## EXERCISE PROMPT
Look below for the line holding "HSE03 gives Sn4S6TeSe" and the line holding "of 0.59 eV.". Repeat those two and everything between, exactly.
:::
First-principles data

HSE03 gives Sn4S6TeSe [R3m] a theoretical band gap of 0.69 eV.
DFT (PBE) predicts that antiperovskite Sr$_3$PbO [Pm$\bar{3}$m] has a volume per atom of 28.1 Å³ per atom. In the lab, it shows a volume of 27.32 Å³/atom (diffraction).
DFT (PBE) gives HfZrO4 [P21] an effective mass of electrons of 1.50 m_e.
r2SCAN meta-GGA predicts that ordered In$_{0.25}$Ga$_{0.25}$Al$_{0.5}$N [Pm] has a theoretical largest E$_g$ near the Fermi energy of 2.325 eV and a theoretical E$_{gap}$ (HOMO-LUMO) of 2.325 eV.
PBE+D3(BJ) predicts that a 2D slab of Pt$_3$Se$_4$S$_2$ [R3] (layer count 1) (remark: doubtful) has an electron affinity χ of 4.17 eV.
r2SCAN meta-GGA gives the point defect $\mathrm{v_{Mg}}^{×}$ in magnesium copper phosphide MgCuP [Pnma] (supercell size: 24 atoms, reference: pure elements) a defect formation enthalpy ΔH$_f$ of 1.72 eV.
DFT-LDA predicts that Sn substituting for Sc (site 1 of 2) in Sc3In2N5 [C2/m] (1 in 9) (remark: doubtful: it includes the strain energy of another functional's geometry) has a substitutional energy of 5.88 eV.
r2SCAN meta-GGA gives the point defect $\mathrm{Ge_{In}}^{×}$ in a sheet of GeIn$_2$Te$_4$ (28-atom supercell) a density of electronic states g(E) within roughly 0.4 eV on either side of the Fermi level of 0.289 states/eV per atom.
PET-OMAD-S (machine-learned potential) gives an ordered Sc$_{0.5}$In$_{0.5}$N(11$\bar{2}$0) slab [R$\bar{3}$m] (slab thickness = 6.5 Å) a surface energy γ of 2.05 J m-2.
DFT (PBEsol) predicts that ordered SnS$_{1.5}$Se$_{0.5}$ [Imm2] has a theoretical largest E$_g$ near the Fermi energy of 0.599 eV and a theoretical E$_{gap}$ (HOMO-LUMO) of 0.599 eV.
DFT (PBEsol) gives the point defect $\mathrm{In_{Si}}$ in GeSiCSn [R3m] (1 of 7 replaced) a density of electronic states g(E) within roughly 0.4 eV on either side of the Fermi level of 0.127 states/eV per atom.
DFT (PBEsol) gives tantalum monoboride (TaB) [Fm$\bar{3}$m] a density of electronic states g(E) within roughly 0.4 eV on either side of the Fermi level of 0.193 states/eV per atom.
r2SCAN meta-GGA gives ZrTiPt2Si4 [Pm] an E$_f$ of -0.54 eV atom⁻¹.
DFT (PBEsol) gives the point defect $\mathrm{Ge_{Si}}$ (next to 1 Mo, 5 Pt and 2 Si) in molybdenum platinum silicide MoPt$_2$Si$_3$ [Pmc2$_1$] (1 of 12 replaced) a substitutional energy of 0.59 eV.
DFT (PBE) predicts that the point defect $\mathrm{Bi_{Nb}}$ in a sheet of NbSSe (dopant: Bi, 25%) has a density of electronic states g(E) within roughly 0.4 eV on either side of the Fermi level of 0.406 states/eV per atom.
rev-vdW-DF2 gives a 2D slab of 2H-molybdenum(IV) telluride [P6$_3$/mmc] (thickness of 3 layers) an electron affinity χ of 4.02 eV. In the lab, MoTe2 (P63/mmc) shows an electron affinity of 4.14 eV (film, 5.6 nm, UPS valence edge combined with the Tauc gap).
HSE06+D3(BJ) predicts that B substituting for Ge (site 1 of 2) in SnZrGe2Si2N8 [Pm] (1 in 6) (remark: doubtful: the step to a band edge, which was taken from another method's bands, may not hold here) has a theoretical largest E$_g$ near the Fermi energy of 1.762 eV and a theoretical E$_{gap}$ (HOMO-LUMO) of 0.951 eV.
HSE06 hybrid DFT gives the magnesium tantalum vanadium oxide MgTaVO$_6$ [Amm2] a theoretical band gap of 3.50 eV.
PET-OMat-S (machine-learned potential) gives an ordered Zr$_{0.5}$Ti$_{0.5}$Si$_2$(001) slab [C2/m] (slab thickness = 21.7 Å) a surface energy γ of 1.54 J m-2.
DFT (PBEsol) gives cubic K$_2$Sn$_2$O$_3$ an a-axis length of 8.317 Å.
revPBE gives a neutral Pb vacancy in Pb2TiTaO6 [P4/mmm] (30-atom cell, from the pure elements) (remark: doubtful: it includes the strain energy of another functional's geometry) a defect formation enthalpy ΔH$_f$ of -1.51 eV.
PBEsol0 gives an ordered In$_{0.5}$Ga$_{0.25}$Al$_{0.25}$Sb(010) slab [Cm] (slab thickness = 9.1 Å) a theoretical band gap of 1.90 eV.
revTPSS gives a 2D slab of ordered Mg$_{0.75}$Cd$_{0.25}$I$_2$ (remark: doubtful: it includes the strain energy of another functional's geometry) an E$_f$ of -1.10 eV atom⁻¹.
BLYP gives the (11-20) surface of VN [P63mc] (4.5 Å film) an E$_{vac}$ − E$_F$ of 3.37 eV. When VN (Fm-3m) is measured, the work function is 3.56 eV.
:::
## RESULT FOR THIS EXERCISE
HSE03 gives Sn4S6TeSe [R3m] a theoretical band gap of 0.69 eV.
DFT (PBE) predicts that antiperovskite Sr$_3$PbO [Pm$\bar{3}$m] has a volume per atom of 28.1 Å³ per atom. In the lab, it shows a volume of 27.32 Å³/atom (diffraction).
DFT (PBE) gives HfZrO4 [P21] an effective mass of electrons of 1.50 m_e.
r2SCAN meta-GGA predicts that ordered In$_{0.25}$Ga$_{0.25}$Al$_{0.5}$N [Pm] has a theoretical largest E$_g$ near the Fermi energy of 2.325 eV and a theoretical E$_{gap}$ (HOMO-LUMO) of 2.325 eV.
PBE+D3(BJ) predicts that a 2D slab of Pt$_3$Se$_4$S$_2$ [R3] (layer count 1) (remark: doubtful) has an electron affinity χ of 4.17 eV.
r2SCAN meta-GGA gives the point defect $\mathrm{v_{Mg}}^{×}$ in magnesium copper phosphide MgCuP [Pnma] (supercell size: 24 atoms, reference: pure elements) a defect formation enthalpy ΔH$_f$ of 1.72 eV.
DFT-LDA predicts that Sn substituting for Sc (site 1 of 2) in Sc3In2N5 [C2/m] (1 in 9) (remark: doubtful: it includes the strain energy of another functional's geometry) has a substitutional energy of 5.88 eV.
r2SCAN meta-GGA gives the point defect $\mathrm{Ge_{In}}^{×}$ in a sheet of GeIn$_2$Te$_4$ (28-atom supercell) a density of electronic states g(E) within roughly 0.4 eV on either side of the Fermi level of 0.289 states/eV per atom.
PET-OMAD-S (machine-learned potential) gives an ordered Sc$_{0.5}$In$_{0.5}$N(11$\bar{2}$0) slab [R$\bar{3}$m] (slab thickness = 6.5 Å) a surface energy γ of 2.05 J m-2.
DFT (PBEsol) predicts that ordered SnS$_{1.5}$Se$_{0.5}$ [Imm2] has a theoretical largest E$_g$ near the Fermi energy of 0.599 eV and a theoretical E$_{gap}$ (HOMO-LUMO) of 0.599 eV.
DFT (PBEsol) gives the point defect $\mathrm{In_{Si}}$ in GeSiCSn [R3m] (1 of 7 replaced) a density of electronic states g(E) within roughly 0.4 eV on either side of the Fermi level of 0.127 states/eV per atom.
DFT (PBEsol) gives tantalum monoboride (TaB) [Fm$\bar{3}$m] a density of electronic states g(E) within roughly 0.4 eV on either side of the Fermi level of 0.193 states/eV per atom.
r2SCAN meta-GGA gives ZrTiPt2Si4 [Pm] an E$_f$ of -0.54 eV atom⁻¹.
DFT (PBEsol) gives the point defect $\mathrm{Ge_{Si}}$ (next to 1 Mo, 5 Pt and 2 Si) in molybdenum platinum silicide MoPt$_2$Si$_3$ [Pmc2$_1$] (1 of 12 replaced) a substitutional energy of 0.59 eV.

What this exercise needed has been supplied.